The buried lede in an alarming story about sudden massive combustion causing environmental disaster is that Tesla owners really DGAF about quality or safety.
…even if his just went up in flames. “I still love the Tesla and probably going to order another one,“ said Lippe.
Lippe service.
We see here the real reason why Tesla seems desperate to produce cars faster.
Men like Lippe “love” to buy and dispose of them over and over again like bulk packs of cheap white tube socks.
The news report also takes an interesting shot at Tesla, pointing out the soulless mediocre car company dumps fatal design defects onto public roads yet ignores the first responders who have to clean up the mess.
It’s a known issue, Tesla has a list of first responder guides for its different models, while companies like General Motors have special E-V emergency training for first responders.
Tesla has guides. And the guides suck.
Subtle slam, right? If you blinked you might have missed it. GM indeed has been providing in person training and hands on education to first responders.
They actually care about the full lifecycle of engineering, holding a systemic view of transit. It includes significantly reducing taxpayer burden for any emergency, as well as lowering risks to people and the environment.

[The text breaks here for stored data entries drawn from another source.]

When P42/mnm SnO2(100) on Pmc21 ScAlN2(010) [wurtzite (10-10)] is calculated with r2SCAN+rVV10 with HSE06 band edges, the VBO (SnO2 − ScAlN2) is -1.47 eV and the CBO (SnO2 − ScAlN2) is -2.83 eV.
{"compound": "purple gold (AuAl2)", "system": "-1.2% biaxial strain in the (001) plane", "method": "HSE06", "volume per atom [Å^3/atom]": 18, "expt.": "unstrained AuAl2 (Fm-3m): volume = 18.00 Å³/atom (diffraction)"}
{"compound": "Ta2Se3", "space_group": "No. 11", "system": "-1.2% biaxial strain in the (100) plane", "method": "HSE12s+SOC", "calculated band gap [eV]": 0.0}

Computed values

| formula | symmetry | method | atomic volume [Å³/atom] |
|---|---|---|---|
| strontium lanthanum bismuth sulfide (SrLaBiS) | R3m | TM | 31.7 |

Calculated properties

formula & symmetry & case & method & volume [Å³/atom] \\
\hline
Ni$_{14}$O$_{13}$F$_{2}$ & P$\bar{3}$m1 & - & r²SCAN+U+rVV10 & 9.3 \\
Ca$_{3}$YAlSb$_{4}$ (calcium yttrium aluminum antimonide) & P1 & NM calculation & r2SCAN meta-GGA & 30.4 \\
Al$_{3}$B (aluminum boride) & R$\bar{3}$m & - & r2SCAN meta-GGA & 15.1 \\
K2NiAlO4 & I-4 & - & r²SCAN+U & 14.6 \\
TbTiVN4 & P4122 & - & r2SCAN meta-GGA & 12.3 \\
BiFe$_{2}$O$_{5}$ (bismuth iron oxide) & Pbam & - & r²SCAN+U & 12.0 \\
Bi$_{2}$IrTe$_{5}$ (bismuth iridium telluride) & P$\bar{1}$ & - & r²SCAN+rVV10 & 32.6 \\
Mn2CrSbS6 & C2/m & - & r²SCAN+rVV10 & 19.9 \\
BaO & I4/m & - & r2SCAN meta-GGA & 31.6 \\
MgZrN$_{2}$ (magnesium zirconium nitride) & I4$_{1}$/amd & - & r2SCAN meta-GGA & 11.4 \\
Al$_{2}$Sb$_{3}$F$_{15}$ & P31m & - & r2SCAN meta-GGA & 19.4 \\
YPaZr$_{2}$O$_{8}$ (yttrium protactinium zirconium oxide) & I$\bar{4}$ & - & r2SCAN meta-GGA & 12.2 \\
Zr2Te5 & Pmma & - & r²SCAN+rVV10 & 33.2 \\
Ni$_{5}$O$_{8}$ (nickel oxide) & R$\bar{3}$m & - & r²SCAN+U & 10.2 \\
Cu5GaO3S & Pca21 & - & r²SCAN+rVV10 & 13.6 \\
AlIn$_{2}$AsP$_{2}$ & C2 & - & r²SCAN+rVV10 & 24.4 \\
Zn$_{3}$TeO$_{6}$ & C2/c & - & r2SCAN meta-GGA & 11.5 \\
Li2AgF6 & P21/c & - & r2SCAN meta-GGA & 11.6 \\
Ir$_{2}$VO$_{7}$ (iridium vanadium oxide) & Pnma & - & r²SCAN+rVV10 & 11.2 \\
ScAg$_{2}$SbO$_{5}$ & P3 & - & r²SCAN+rVV10 & 13.1 \\
Y$_{2}$HfSi (yttrium hafnium silicide) & Pbcm & - & r2SCAN meta-GGA & 25.2 \\
intermetallic Ir$_{2}$Zn$_{3}$Sn$_{5}$ & P3 & - & r2SCAN meta-GGA & 21.9 \\
Ni2FeO3 & C2/c & - & r²SCAN+U & 9.6 \\
Mn$_{2}$GeO$_{5}$ & C2/c & - & r²SCAN+U & 11.8 \\
Nb3Fe8Zn & P3m1 & - & GGA-PBEsol & 12.2 \\
LaVS$_{4}$ (lanthanum vanadium sulfide) & P2$_{1}$/m & - & r²SCAN+rVV10 & 20.3 \\
In$_{2}$GeSe$_{2}$ & P3m1 & - & r²SCAN+rVV10 & 28.1 \\
Re$_{4}$Al$_{6}$La$_{6}$Sr$_{6}$Ba$_{3}$O$_{35}$ & C2/m & - & r2SCAN meta-GGA & 12.8 \\
Sc2MoO6 & C2/c & - & r2SCAN meta-GGA & 11.6 \\
MoGeBi & P2/c & - & r²SCAN+rVV10 & 21.7 \\
Zn2O & Pm & - & r2SCAN meta-GGA & 13.1 \\
Re$_{9}$Os$_{9}$B$_{2}$ (rhenium osmium boride) & P$\bar{6}$m2 & - & r2SCAN meta-GGA & 13.5 \\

1. Rb2Hg2SnTe4 (C2/m), Sn on Hg's site, in the growth that favours it most: r2SCAN+rVV10 with HSE06 band edges (remark: further charges may be stable) defect formation enthalpy with the Fermi energy at midgap 0.36 eV
2. MgZn2(AsO4)2 (P21/c), As on Mg's site, in the growth that favours it most: r2SCAN with HSE06 band edges (remark: further charges may be stable) defect formation enthalpy with the Fermi energy at midgap 1.37 eV
3. ordered Hg$_{0.25}$Cd$_{0.75}$Cl$_2$ (R$\bar{3}$m, rhombohedral), S-on-Cl substitution (S$_{\mathrm{Cl}}$), 18h site at (0.16, 0.84, 0.58), in equilibrium with the host's decomposition products: r2SCAN+rVV10 with HSE06 band edges defect formation enthalpy with the Fermi energy at midgap 1.51 eV
4. Ga$_2$Te$_3$ (Cc, monoclinic), vacancy on the Ga sublattice (V$_{\mathrm{Ga}}$), under growth conditions most conducive to the defect, on the 4a site at (0, 0.09, 0): r2SCAN+rVV10 with HSE06 band edges defect formation enthalpy with the Fermi energy at midgap 0.75 eV
5. Ta$_2$RuPtSn$_2$ (I$\bar{4}$2d, tetragonal), Ge-on-Sn substitution (Ge$_{\mathrm{Sn}}$), Δμ at the growth limit of lowest defect ΔH$_f$: r2SCAN with HSE06 band edges defect formation enthalpy with the Fermi energy at midgap 0.16 eV
6. Zn$_2$Si$_2$As$_3$P (C2, monoclinic), Nb-on-Si substitution (Nb$_{\mathrm{Si}}$), Δμ at the growth limit of lowest defect ΔH$_f$: r2SCAN with HSE06 band edges defect formation enthalpy with the Fermi energy at midgap 2.21 eV
7. Ag2CdGeTeSe3 (Cm), Al on Ge's site, in the growth that favours it most: r2SCAN+rVV10 with HSE06 band edges defect formation enthalpy with the Fermi energy at midgap 0.49 eV
8. Ba$_6$SnNb$_4$O$_{18}$ (R$\bar{3}$m, rhombohedral), N-on-O substitution (N$_{\mathrm{O}}$), lattice site 18h, frac. coords 0.16 0.84 0.69, in the growth limit where the defect forms most readily: r2SCAN with HSE06 band edges (remark: further charges may be stable) defect formation enthalpy with the Fermi energy at midgap 2.22 eV
9. defect chalcopyrite ZnGa$_2$Te$_4$, antisite Zn on the Ga sublattice (Zn$_{\mathrm{Ga}}$), Wyckoff position 2c at (0, 0.5, 0.25), growth conditions giving the defect its lowest formation energy: r2SCAN+rVV10 with HSE06 band edges defect formation enthalpy with the Fermi energy at midgap 0.02 eV
10. zincblende ZnS (F$\bar{4}$3m, cubic), Li-on-Zn substitution (Li$_{\mathrm{Zn}}$), Δμ at the growth limit of lowest defect ΔH$_f$: r2SCAN with HSE06 band edges (remark: further charges may be stable) defect formation enthalpy with the Fermi energy at midgap -0.15 eV
11. LaSb$_3$O$_9$ (Cmcm, orthorhombic), F-on-O substitution (F$_{\mathrm{O}}$), at (0, 0.16, 0.62), Wyckoff 8f, defect E$_{form}$ minimized over allowed chemical potentials: r2SCAN with HSE06 band edges (remark: further charges may be stable) defect formation enthalpy with the Fermi energy at midgap 0.15 eV
12. orthorhombic perovskite LaGaO$_3$, antisite Ga on the La sublattice (Ga$_{\mathrm{La}}$), Δμ at the growth limit of lowest defect ΔH$_f$: r2SCAN with HSE06 band edges defect formation enthalpy with the Fermi energy at midgap 2.10 eV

Calculated properties

[optPBE-vdW] Rb2InAlS4 (P2/m): hole conductivity effective mass (directional harmonic mean) = 0.809 m₀
[DFT-PBEsol] InN6Sc2Y3 (P4/mmm): frequency of the lowest Γ-point optical mode (negative values denote imaginary frequencies) = -173.9 cm⁻¹
[DFT (r2SCAN)] GaO6V3 (R3): enthalpy of formation = -2.47 eV/atom
[DFT-PBEsol] Cd2Pb2ZnSe5 (R3m), on the lattice of Cd2Hg2ZnSe5 (remark: without LO-TO splitting): highest Γ-point phonon frequency = 241 cm⁻¹
[DFT (r2SCAN)] ScAgSeTe (R-3m), at 0.5 GPa: calculated bandgap = 1.21 eV
[DFT-PBEsol] MoTi (Imma): bulk resistivity at room temperature = 26.3 μΩ·cm
[DFT (r2SCAN)] ZnSnSb2 (I-42d), -2% uniaxial strain along [110]: average lateral strain = 0.491 %
[DFT (r2SCAN)] Bi2La2Lu2PSb (P2/m): enthalpy of formation = -1.25 eV/atom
Formula	Symmetry	Method	net magnetization [T]	DOS spin polarization at EF [%]
cubic Mn2 Si1 Ta1	#225	r²SCAN	0.24	-100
formula & symmetry & method & result \\
\hline
rock-salt rubidium hydride & - & PBE & GH 8.62 GPa; Hill-averaged Young's modulus 20.71 GPa; elastic stiffness coefficient c11 24.57 GPa; elastic stiffness coefficient c12 5.05 GPa; elastic stiffness coefficient c44 7.94 GPa \\
Be₃S₃SeZn & R3m, rhombohedral & PET-OMat-S (machine-learned potential) & GH 51.09 GPa; Hill-averaged Young's modulus 126.1 GPa; elastic stiffness coefficient c11 148.3 GPa; elastic stiffness coefficient c12 43.66 GPa; elastic stiffness coefficient c13 37.08 GPa; elastic stiffness coefficient c33 181.4 GPa \\
In2SiF6 & Fm-3m & SevenNet-0 (machine-learned potential) & GH 2.56 GPa; Hill-averaged Young's modulus 7.38 GPa; elastic stiffness coefficient c11 26.60 GPa; elastic stiffness coefficient c12 17.59 GPa; elastic stiffness coefficient c44 1.72 GPa; Hill-averaged Poisson ratio 0.440 \\
half-Heusler RuSbTa & - & PBE & GH 70.64 GPa; Hill-averaged Young's modulus 187.1 GPa; elastic stiffness coefficient c11 268.8 GPa; elastic stiffness coefficient c12 131.6 GPa; elastic stiffness coefficient c44 72.02 GPa \\
CaMgNb₂P₄ & P4/mmm, tetragonal & MACE-MPA-0 (machine-learned potential) & GH 52.88 GPa; Hill-averaged Young's modulus 132.8 GPa; elastic stiffness coefficient c11 204.4 GPa; elastic stiffness coefficient c12 28.40 GPa; elastic stiffness coefficient c13 25.46 GPa; elastic stiffness coefficient c33 248.7 GPa \\
GeMoSi₅W₂ & Cm, monoclinic & PET-OMAD-S (machine-learned potential) & GH 159.7 GPa; Hill-averaged Young's modulus 380.8 GPa \\
Cu2AlGaO4 & P-3m1 & MACE-MPA-0 (machine-learned potential) & GH 64.24 GPa; Hill-averaged Young's modulus 168.8 GPa; elastic stiffness coefficient c11 232.9 GPa; elastic stiffness coefficient c12 79.46 GPa; elastic stiffness coefficient c13 86.84 GPa; elastic stiffness coefficient c33 445.0 GPa \\
CoFe₂In & P4/mmm, tetragonal & PET-OMat-S (machine-learned potential) & GH 53.43 GPa; Hill-averaged Young's modulus 141.6 GPa; elastic stiffness coefficient c11 169.0 GPa; elastic stiffness coefficient c12 139.0 GPa; elastic stiffness coefficient c13 100.9 GPa; elastic stiffness coefficient c33 195.5 GPa \\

DFT results

We ran DFT-PBEsol on the (001) face-centered cubic Tm surface (7.5-Å-thick slab) and found that its density of states within about 0.2 eV of the Fermi level is 9.637 states/eV per atom, its spin polarisation near the Fermi level is -93.51 % and its largest spin moment on one atom is 1.118 μB.
When the (100) InAg₂Au₃ surface (space group Pmmn, no. 59) (4.8-Å-thick slab) is calculated with DFT-PBEsol (remark: doubtful), the density of states within about 0.2 eV of the Fermi level is 0.421 states/eV per atom.
When the (100) surface of Ir5Pt (space group Cmmm) (7.7 Å film) is calculated with MS0 (remark: doubtful), the density of states within about 0.2 eV of the Fermi level is 1.343 states/eV per atom.
When the (100) surface of CaRuAsF (space group P4/nmm) (6.0 Å film) is calculated with DFT-PBEsol, the density of states within about 0.2 eV of the Fermi level is 0.498 states/eV per atom.
We ran hybrid DFT (HSE06) on Cr₃WV₂ (space group Cmmm, no. 65) and found that its density of states within about 0.2 eV of the Fermi level is 0.475 states/eV per atom.
We ran HISS on the (11-20) surface of CaYSeS (space group R3m) (9.9 Å film) and found that its density of states within about 0.2 eV of the Fermi level is 0.473 states/eV per atom.
When the (10-10) surface of Pd6Ge2As (space group P-62m) (17.8 Å film) is calculated with r2SCAN+rVV10, the density of states within about 0.2 eV of the Fermi level is 0.224 states/eV per atom.
When the (100) V₃B₂ surface (space group P4/mbm, no. 127) (11.4-Å-thick slab) is calculated with DFT (r2SCAN), the density of states within about 0.2 eV of the Fermi level is 0.557 states/eV per atom.
We ran DFT (r2SCAN) on the (110) Au₃Nb₂ surface (space group I4/mmm, no. 139) (8.1-Å-thick slab) and found that its density of states within about 0.2 eV of the Fermi level is 0.862 states/eV per atom.
We ran hybrid DFT (HSE06) on In₃Rh₂Sc₃ (space group P-62m, no. 189) (remark: doubtful: the k-mesh, or the interpolation on it, may be too coarse) and found that its density of states within about 0.2 eV of the Fermi level is 0.680 states/eV per atom.
When a (11-20) slab of AuBaGe (≈9-Å-thick layer with the outermost Ba substituted by Ca, indices in the ordered crystal's lattice basis) is calculated with DFT (r2SCAN), the density of states within about 0.2 eV of the Fermi level is 0.825 states/eV per atom.
We ran DFT (r2SCAN) on the (10-10) surface of NiAs-type AlP (space group P63/mmc) (12.4 Å film) and found that its density of states within about 0.2 eV of the Fermi level is 0.136 states/eV per atom.
When the (010) PtPd₂Ge₂ surface (space group Cmc2₁, no. 36) (6.8-Å-thick slab) is calculated with rev-vdW-DF2, the density of states within about 0.2 eV of the Fermi level is 0.368 states/eV per atom.
We ran HISS on the (110) surface of W3GeSi5 (space group I4mm) (9.1 Å film) and found that its density of states within about 0.2 eV of the Fermi level is 0.303 states/eV per atom.
We ran DFT-PBEsol on the (110) PtTa surface (space group P4/nmm, no. 129) (14.2-Å-thick slab) (remark: doubtful) and found that its density of states within about 0.2 eV of the Fermi level is 0.643 states/eV per atom.
We ran HSE12 on a (110) slab of Cu₂PdSc₂ (≈12-Å-thick layer with the outermost Cu substituted by Ag, indices in the ordered crystal's lattice basis) and found that its density of states within about 0.2 eV of the Fermi level is 0.406 states/eV per atom.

Task: estimate the HSE06 result for the gallium aluminum arsenide GaAl5As6 (P-4m2).
Answer: calculated VBM–CBM gap 2.10 eV

Task: estimate the PBEsol result for TaNb2Pd3 (P4/mmm).
Answer: calculated VBM–CBM gap 0.00 eV

Task: estimate the LDA result for Ga2SeSTe (Cc).
Answer: calculated VBM–CBM gap 1.61 eV

Task: estimate the HSE06 result for Zr2Ti2GeSi (P4mm) (-1% biaxial strain in the (001) plane).
Answer: calculated VBM–CBM gap 0.00 eV

Q: What does r2SCAN give for AgCuAsO4 (I-4)?
A: The calculated VBM–CBM gap is 0.53 eV.

Task: estimate the HSE06 result for MgZn3S2Se2 (R3m).
Answer: calculated VBM–CBM gap 2.64 eV

Task: estimate the r2SCAN result for MnCoIrSn intermetallic (Pmmm) (remark: doubtful: it relaxed to a cell whose proportions differ from the given one's by over 8%).
Answer: calculated VBM–CBM gap 0.00 eV

Task: estimate the PBEsol result for the magnesium tin selenide Mg3SnSe4 (P4/mmm) (on the lattice of Mg3SnS4).
Answer: calculated VBM–CBM gap 0.00 eV

Task: estimate the LDA result for Ba6HfO8 (Fm-3m).
Answer: calculated VBM–CBM gap 2.32 eV

Q: What does r2SCAN give for the silver indium chloride AgInCl4 (I-4) (at 1.5 GPa)?
A: The calculated VBM–CBM gap is 2.82 eV.

Task: estimate the HSE06+D3 result for the aluminum telluride Al2Te5 (Cmc21).
Answer: calculated VBM–CBM gap 1.62 eV

Q: What does PBEsol give for GePb5C2 (Pmm2)?
A: The calculated VBM–CBM gap is 0.00 eV.

Task: estimate the HSE06 result for ZnO2 (zinc dioxide) (Pa-3) (+1% biaxial strain in the (110) plane).
Answer: calculated VBM–CBM gap 4.38 eV
In experiments on ZnO2 (Pa-3), the band gap is 4.6 eV (nanostructure, optical absorption).

Task: estimate the HSE06 result for Ti2C (Cmcm) (on the lattice of Ti2O).
Answer: calculated VBM–CBM gap 0.00 eV

Task: estimate the HSE03 result for Mg5S4Se (R3m).
Answer: calculated VBM–CBM gap 3.52 eV

Task: estimate the rSCAN result for SrZrPd2 intermetallic (P4/mmm) (-1.5% biaxial strain in the (001) plane, other dimensions held).
Answer: calculated VBM–CBM gap 0.00 eV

I was just meeting with one of the team who quickly reduced Porsche deaths to zero through novel engineering changes related to early GM safety innovations. It was some big picture stuff based on the science of ethics. You might not know or hear about it, which is the point. They aren’t in the news by design.
Tesla? DGAF. First responders get a blank stare, stale and incomplete documents and contact details that go nowhere. Known unsafe cars are sold on false promises, which generate constant bad news like this story. Tesla’s “profit” is from making someone, anyone else pay for their bad decisions.
And on that note, many other cars called in the NC road debris. Because road debris is a thing car engineers are supposed to think about, those calls were just about flat tires.
In a call from 4:08 p.m., the caller says that they got multiple flat tires and collided with a piece of metal, which they say may have hit a few other cars as well. […] Another caller from around the same time said that pieces of metal had fallen out of a pickup truck and caused two cars to get flat tires, and the metal was still in the road. About five minutes later, a third caller said that the car they were driving got a flat tire after a metal object fell from a truck.
Those calls should probably have immediately triggered a ban on any Tesla from that road, because they clearly are incapable of handling such common things on their own. The reporter again cast serious shade on Tesla.
…right after he hit the debris the car was still drivable but drivers around him had reason to be alarmed. “A truck driver next to me opened up his window and was pointing frantically. So I pulled off into the breakdown lane. And when I got out you can see flames from underneath the car in the front,” said Lippe.
The car was still drivable?
Uh, NO. Being on fire and about to be totally consumed is not drivable.
A flat tire is more drivable.
Luckily a truck driver intervened using an open window and somehow injected a dose of reality into this Tesla owner’s empty head.
Speaking of which did you know Tesla designed their own truck to make human interaction impossible not least of all with windows that can’t be opened?
Fail unsafe designs combined with gross negligence/ignorance of common risk perhaps translates to an immediate widespread stop order. Tesla manufactures the exact opposite of drivability.
Or to put it more cynically, if someone wants to destroy Teslas at scale, or wants to deplete emergency response capacity, they need only to strategically deploy simple road debris.